The open racism and xenophobia that have characterized Donald Trump’s presidential campaign, and perhaps provided much of its appeal, has been alarming. For a growing number of people, Trump’s rhetoric is a sign of something deeper and more frightening: the growth of a fascist movement in the United States.

Ohio governor John Kasich — one of Trump’s many rivals for the Republican nomination — produced an anti-Trump video that paraphrases Protestant theologian Dietrich Bonhoeffer’s warning about the Nazis.

For many other commentators, as well, the violence Trump supporters have directed at critics during campaign rallies, along with the candidate’s call for banning Muslims from the United States, are further confirmation that Trump is a Nazi. In the last Democratic presidential debate, former Maryland governor and presidential candidate Martin O’Malley denounced Trump as a “fascist demagogue.”

Yet, on too many of these occasions, the fascist label has been reduced to a vague term of abuse rather than a bridge to a real political analysis of the underlying political forces that could produce a fascist movement in the United States.

* **TASK OBJECTIVE**
According to the text under study, which Protestant theologian's warning about the Nazis is paraphrased in John Kasich's anti-Trump video?

* **DATA SHOWN**
First-principles data

Calculations on Ru replacing Ta in trigonal Ta2BaO6 (P-31m) (25% Ru substitution) with r2SCANh yield a theoretical widest DOS gap near the Fermi level EF of 2.214 eV, a theoretical energy separation between the highest filled and lowest empty states of 2.214 eV, a net spin magnetisation per cell of 3 μ_B and a max. atomic spin moment ms of 2.160 μ_B. Measurements on undoped Ta2BaO6 (orthorhombic) find a band gap of 4.1 eV.
With DFT-r2SCAN, we obtain for the (110) surface of SrMg4 (I4/m) (5.1 Å film) a theoretical bandgap energy of 0.00 eV.
Calculations on neutral interstitial H in hexagonal NiCoLa (P-6m2) (24-site supercell, all Δμ = 0 relative to the elemental phases) with DFT-PBEsol yield an energy of formation of -0.44 eV.
Calculations on orthorhombic RuVTiSi2 (Pmc21) with DFT-PBEsol (remark: doubtful: the cell and its end members may not have kept one structure) yield a formation energy referenced to the P4/mbm phases of Ti2RuSi2 and V2RuSi2 of 9.253 meV atom⁻¹.
With DFT-PBEsol, we obtain for MgSc2Zn (P4/mmm) a stiffness matrix element C33 of 65.46 GPa, a stiffness matrix element C44 of 63.66 GPa, a Hill-averaged Poisson ratio of 0.274, a longitudinal wave speed cL in a polycrystal of 5.334 km/s, a shear sound speed (polycrystalline) of 2.975 km/s and a Debye temperature from elastic constants of 360.9 K.
Calculations on tetragonal PdF4 (I41md) with rSCAN (remark: doubtful: it includes the strain energy of another functional's geometry) yield a ΔHf of -1.32 eV atom⁻¹.
With DFT-PBEsol, we obtain for the (110) surface of tetrataenite (FeNi) (slab thickness = 5.2 Å) a γ_surf of 2.75 J/m2.
With DFT (LDA), we obtain for Bi substituting for Hf in β-HfMo2O8 (C2/c) (1 in 4) (remark: doubtful: the moment doesn't fit the electron count, so bands are partly filled on this k-mesh) a net spin magnetisation per cell of 0.870 μ_B and a max. atomic spin moment ms of 0.128 μ_B.
Calculations on the (10-10) surface of KCrS2 (P-3m1) (12.4 Å film) with SCAN+rVV10 (remark: doubtful: it includes the strain energy of another functional's geometry) yield a γ_surf of 0.63 J/m2.
Calculations on a neutral native In interstitial in orthorhombic GaIn6N7 (Imm2) (28-site supercell, all Δμ = 0 relative to the elemental phases) with r2SCAN+D3(BJ)-ATM yield an energy of formation of 5.83 eV.
With HISS+SOC, we obtain for the orthorhombic AuLaSrSTe2(010) surface (Cmcm) (slab thickness = 21.6 Å) (remark: doubtful: it includes the strain energy of another functional's geometry) a γ_surf of 0.55 J/m2.
With DFT (LDA), we obtain for monoclinic Si5Ge4Sn (Cm) a theoretical widest DOS gap near the Fermi level EF of 0.208 eV and a theoretical energy separation between the highest filled and lowest empty states of 0.208 eV.
Calculations on a neutral Sc-on-Zn antisite in Sc4PdZnAl2 (R-3m) (32-atom cell) with HSEsol yield a density of states within about 0.4 eV of the Fermi energy of 0.560 states/eV per atom.
Calculations on Al replacing Si (next to 1 Ir, 7 Nb and 1 Si) in monoclinic IrNb2Si2 (C2/m) (1 in every 12 substituted) with DFT-r2SCAN yield an a-axis length of 10.05 Å, a unit-cell edge length b of 3.801 Å, a c-axis length of 9.185 Å, an average distance from the dopant site to its 9 nearest neighbors of 2.710 Å and a change in cell volume per atom of 0.615 %.
Calculations on the monoclinic Ca2RhGeSn(010) surface (C2/m) (slab thickness = 6.6 Å) with r2SCAN+D3(BJ) yield an electron work function of 3.61 eV.
Calculations on In replacing Ga (site 2 of 3) in tetragonal Ga4CuRh3La2 (P-4m2) (1 in every 16 substituted) with r2SCAN+SOC yield a substitution energy E_sub of 0.49 eV.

Calculated properties

Q: What does r2SCAN give for orthorhombic CoMnO2 (Pmn2_1)?
A: The formation energy from the elements is -1.46 eV atom⁻¹.

Task: estimate the r2SCAN+rVV10 result for triclinic BiPtS3 (P-1).
Answer: formation energy from the elements -0.37 eV atom⁻¹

DFT results

Within r²SCAN+rVV10, trigonal B1 F1 O3 Sn2 in P321 is found to have a mean atomic volume of 13.5 Å³/atom. Within r²SCAN+rVV10, orthorhombic Mo3 Na4 O14 W1 in Cmc21 is found to have a mean atomic volume of 14.0 Å³/atom. Within r2SCAN, triclinic Al1 Ba1 Be1 I7 in P1 is found to have a mean atomic volume of 44.5 Å³/atom. Li3Ge in R-3m was studied in r2SCAN, where its flat-surface solar absorptance equals 50 %, its plasmonic quality factor −ε_1/ε_2 at 555 nm equals 0.00, its reflectivity R(λ = 555 nm) equals 29 %, its visible light transmittance of a film 10 nm thick equals 48 %, its reflectance contrast between polarisations at 555 nm equals 34 points and its ratio of the second-largest to the largest principal plasma energy equals 0.78.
Formula  Symmetry  Case  Theory  Result
CsLiSO₃·2H₂O  Cm  -  DFT (r2SCAN)  net spin moment 0.00 μB/atom
Ag1 S1 Sb1  Pnma  -  r2SCAN+rVV10  O₂ uptake by weight in the first reaction step 3.1 %
glaserite-type Rb₃NaRu₂O₈  -  -  hybrid DFT (HSE06)  calculated band gap 2.61 eV
Au1 Rb1 Te1  P6₃/mmc  -  r2SCAN+rVV10  enthalpy of formation -0.74 eV atom⁻¹
O8 Sn3 Sr2  P6₃mc  -  DFT (r2SCAN)  K0 107 GPa
La3AlO6  Cmc21  -  r2SCAN, Reuss's bound at 300 K  BR (300 K, r2SCAN) 117.2 GPa
Mg1 Mn5 O8  I4̄m2  -  r2SCAN+U  K0 143 GPa
NiAs-type CrSe  -  (213̄0) slab  DFT (r2SCAN)  surface energy 0.60 J m⁻²
Ca1 O8 P2 V2  C2/c  -  r2SCAN+U  net spin moment 0.00 μB/atom
AlB2-type YB₂  -  -  DFT-PBEsol  modulus of rigidity 161 GPa; Young's modulus (Y) 368 GPa
Ca1 Cr1 La1 Mo1 O6  Pc  -  r2SCAN+U  enthalpy of formation -2.90 eV atom⁻¹
Co1 Sn1  P2₁3  -  DFT (r2SCAN)  volume 15.9 Å3/atom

Simulation summary

Sn2Ge2Te7Se (P1) by WC (remark: doubtful: it includes the strain energy of another functional's geometry) => energy of mixing from SnGeSe4 and SnGeTe4 in the P-42c structure -9.123 meV/atom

Calculated properties

- PSnF7 (space group P-1, no. 2): optB86b-vdW (remark: doubtful: it includes the strain energy of another functional's geometry) formation energy per atom -2.58 eV atom⁻¹
- Ba2IrRhAs2F2 (space group P-4m2, no. 115): vdW-DF-cx (remark: doubtful: it includes the strain energy of another functional's geometry) formation energy per atom -1.97 eV atom⁻¹
- tungsten gallium carbide W2GaC (space group R3m, no. 160): PET-OMAD-S (machine-learned potential) formation energy per atom 0.03 eV atom⁻¹
- cesium potassium hafnium selenide Cs2K2HfSe4 (space group C222, no. 21): PET-OMat-S (machine-learned potential) formation energy per atom -1.26 eV atom⁻¹
- SO2 (space group I41/amd): SevenNet-0 (machine-learned potential) (remark: doubtful: it includes the strain energy of another functional's geometry) formation energy per atom 0.00 eV atom⁻¹
- cadmium tin sulfide Cd2SnS3 (space group Immm, no. 71): LDA (remark: doubtful: it includes the strain energy of another functional's geometry) formation energy per atom -0.55 eV atom⁻¹
- cadmium selenide CdSe (space group P63/mmc, no. 194), atoms initially in the NiAs-type arrangement: r2SCAN+D3(BJ) formation energy per atom -0.62 eV atom⁻¹ [lab value: CdSe (P63mc): formation enthalpy -144.8 kJ/mol]
- Ni-Au-In-Sn compound Ni2Au2In3Sn (space group Pmm2, no. 25): r²SCAN (remark: doubtful: it includes the strain energy of another functional's geometry) formation energy per atom -0.14 eV atom⁻¹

DFT results

MgZn3Se4 (space group P3m1) was studied in DFT-PBE, where its m_e* equals 0.11 m0.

1. TaFePbSrO6 in F-43m, No. 216: hybrid DFT (HSE06) (remark: not the ground state; without LO-TO splitting) ω_max(Γ) 864 cm-1
2. PtNi in R-3m, No. 166, under biaxial strain of +1.5% in the (10-10) plane: DFT (PBEsol) (remark: without LO-TO splitting) ω_max(Γ) 243 cm-1
3. silicon diselenide in Ibam, No. 72: SevenNet-l3i5+D3(BJ) (machine-learned potential) (remark: without LO-TO splitting) ω_max(Γ) 494 cm-1; vs experiment: highest zone-centre phonon = 515 cm⁻¹ (bulk chain structure of edge-sharing tetrahedra, Raman)
4. beta-tungsten monoboride, +2.4% strain along [010], no Poisson relaxation: DFT (PBEsol) (remark: without LO-TO splitting) ω_max(Γ) 678 cm-1
5. PbTa2 in I4/mmm, No. 139: DFT (r2SCAN) (remark: without LO-TO splitting) ω_max(Γ) 162 cm-1
6. SrRuNiO6 in P312: MACE-MPA-0 (machine-learned potential) (remark: without LO-TO splitting) ω_max(Γ) 631 cm-1
7. Cu2CaSiSe4 in I-42m, No. 121, at the lattice parameters of CaCu2SiS4: DFT (PBEsol) (remark: without LO-TO splitting) ω_max(Γ) 487 cm-1
8. sodium peroxide in P6_3/mmc, No. 194: DFT (PBEsol) (remark: without LO-TO splitting) ω_max(Γ) 789 cm-1; vs experiment: NaO (P-62m): highest zone-centre phonon = 793 cm⁻¹ (powder, Raman spectroscopy)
Computed values

Task: estimate the DFT (r2SCAN) result for Zn7S6Se (R3m).
Answer: volume 20.0 Å³ per atom

Q: What does MACE-MPA-0 (machine-learned potential) give for Ba3MgO4 (R-3c)?
A: The formation energy is -2.54 eV per atom.

Q: What does PET-OMAD-S (machine-learned potential) give for ScTiZn (P4/nmm)?
A: The shear modulus (Hill average) is 39.61 GPa, the Young's modulus (Hill average) is 102.2 GPa, the elastic constant C11 is 113.8 GPa, the elastic constant C12 is 55.45 GPa, the elastic constant C13 is 71.77 GPa and the elastic constant C33 is 109.4 GPa.

Task: estimate the r²SCAN+D3(BJ) result for AlBr2I (P-1) (at p = 6 GPa).
Answer: lowest optical phonon at the zone centre (negative if imaginary) 63.80 cm⁻¹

When Ru2IrCo2 [Cm, No. 8] is calculated with HSE06 hybrid DFT, the net magnetic moment is 1.16 μB per atom.

When the (100) LiVF4 surface [Cmmm, No. 65] (9.6 Å thick film) is calculated with DFT (PBEsol), the net magnetic moment is 0.33 μB per atom.

When the (11-20) InMnGaF6 surface [P312, No. 149] (8.1 Å thick film) is calculated with HISS, the net magnetic moment is 0.56 μB per atom.

When the (110) surface of NiTeO4 [Imma] (4.3 Å film) is calculated with HSE06 hybrid DFT (remark: not the ground state), the net magnetic moment is 0.33 μB per atom.

When the (10-10) GdPdIn surface [P-62m, No. 189] (6.6 Å thick film) is calculated with DFT (PBEsol), the net magnetic moment is 2.44 μB per atom.

When the (110) FeIr2Ni8 surface [C2/m, No. 12] (3.4 Å thick film) is calculated with HSE06 hybrid DFT, the net magnetic moment is 1.20 μB per atom.

When U4Pd3PtAu16 [P-43m] is calculated with r2SCAN meta-GGA, the net magnetic moment is 0.45 μB per atom.

We ran HSE06 hybrid DFT on the (110) WMn2Ga surface [P4/mmm, No. 123] (8.4 Å thick film) and found that its net magnetic moment is 1.37 μB per atom.

When the (001) Co4InO8 surface [F-43m, No. 216] (4.1 Å thick film) is calculated with DFT (PBEsol), the net magnetic moment is 0.08 μB per atom.

We ran DFT (PBEsol) on the (010) Rb2P2MnS6 surface [P21/c, No. 14] (12.2 Å thick film) and found that its net magnetic moment is 0.45 μB per atom.

We ran DFT (PBEsol) on the (110) surface of CoPtCu [P4mm] (5.7 Å film) and found that its net magnetic moment is 0.70 μB per atom.

We ran rev-vdW-DF2 on NbCr2Se6 [C2/m, No. 12] and found that its net magnetic moment is 0.55 μB per atom.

Computed values

MgZn3Te4 (I-42m) was studied in r²SCAN, where its ε_elec from r2SCAN equals 6.99.
orthorhombic SrLaGaO4 (strontium lanthanum gallate) (P2_12_12_1, #19) was studied in r²SCAN, where its ε_elec from r2SCAN equals 3.83. In the lab, SrLaGaO4 (tetragonal, I4/mmm) shows an electronic permittivity of 4.54 (along a, infrared reflectance).
InGa7As8 (F-43m) was studied in r²SCAN, where its ε_elec from r2SCAN equals 11.99.
Within r²SCAN, wolframite-type gallium tantalate is found to have an ε_elec from r2SCAN of 4.61.
trigonal Mg4CdTe5 (P3m1, #156) was studied in r²SCAN, where its ε_elec from r2SCAN equals 5.37.
cubic Sc3Al5O12 (Ia-3d, #230) was studied in r²SCAN, where its ε_elec from r2SCAN equals 3.70.
tetragonal YAgTe2 (P-42_1m, #113) was studied in r²SCAN, where its ε_elec from r2SCAN equals 9.74.
orthorhombic Cs2HfO3 (Cmcm, #63) was studied in r²SCAN, where its ε_elec from r2SCAN equals 3.28.
grumiplucite (Bi2HgS4) was studied in r²SCAN, where its ε_elec from r2SCAN equals 10.00.
monoclinic Ca2Hf3O8 (C2/m, #12) was studied in r²SCAN, where its ε_elec from r2SCAN equals 3.60.
orthorhombic SrO2 (strontium peroxide) (Immm, #71) was studied in r²SCAN, where its ε_elec from r2SCAN equals 2.97.
Within r²SCAN, rhombohedral Ag3BO3 (silver orthoborate) (R-3c, #167) is found to have an ε_elec from r2SCAN of 5.00.
Within r²SCAN, tetragonal GeTe2 (germanium ditelluride) (I-42d, #122) is found to have an ε_elec from r2SCAN of 10.90.
tetragonal K2HgGeTe4 (I-42m, #121) was studied in r²SCAN, where its ε_elec from r2SCAN equals 7.74.
stannite Cu2ZnSiTe4 (I-42m) was studied in r²SCAN, where its ε_elec from r2SCAN equals 11.14.
Within r²SCAN, monoclinic MgTeO4 (P2_1/c, #14) is found to have an ε_elec from r2SCAN of 3.68.
monoclinic Cs3GeTe3 (C2/c, #15) was studied in r²SCAN, where its ε_elec from r2SCAN equals 5.02.
Within r²SCAN, tetragonal AgCd2InSe4 (I-42m, #121) is found to have an ε_elec from r2SCAN of 7.33.
Ca3PdP2 (Pnma) was studied in r²SCAN, where its ε_elec from r2SCAN equals 11.25.
Within r²SCAN, orthorhombic CdGeAsP (I2_12_12_1, #24) is found to have an ε_elec from r2SCAN of 12.42.
Within r²SCAN, Ba3Hf2O7 (I4/mmm) is found to have an ε_elec from r2SCAN of 4.16.
La2CuS4 (P21/c) was studied in r²SCAN, where its ε_elec from r2SCAN equals 7.62.
Zn2Sn2BiP3 (C2) was studied in r²SCAN, where its ε_elec from r2SCAN equals 14.05.
tetragonal BaGaAlSe4 (P4/nbm, #125) was studied in r²SCAN, where its ε_elec from r2SCAN equals 5.18.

Calculated properties

[PBE0-D3(BJ)//ωB97X-D3(BJ)] gas-phase W(CO)5⁺ production via e⁻ + W(CO)5(NH3) → W(CO)5⁺ + NH3 + 2e⁻ (remark: not checked against measurements): thermochemical threshold energy at 0 K = 9.78 eV
[PBEsol on r2SCAN geometries] adsorbate-free W(100), one impact of a neutral 25 eV He atom, incident along the normal, on a line that passes 1.27 Å from W at the top and 1.01 Å from W 1.5 Å below the top, slab at 0 K, at the moment of the greatest force on the projectile (remark: not checked against measurements; one trajectory, not a mean): potential energy (relative to the slab at rest and the projectile far away) = 23.27 eV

* **RESPONSE AREA**
Dietrich Bonhoeffer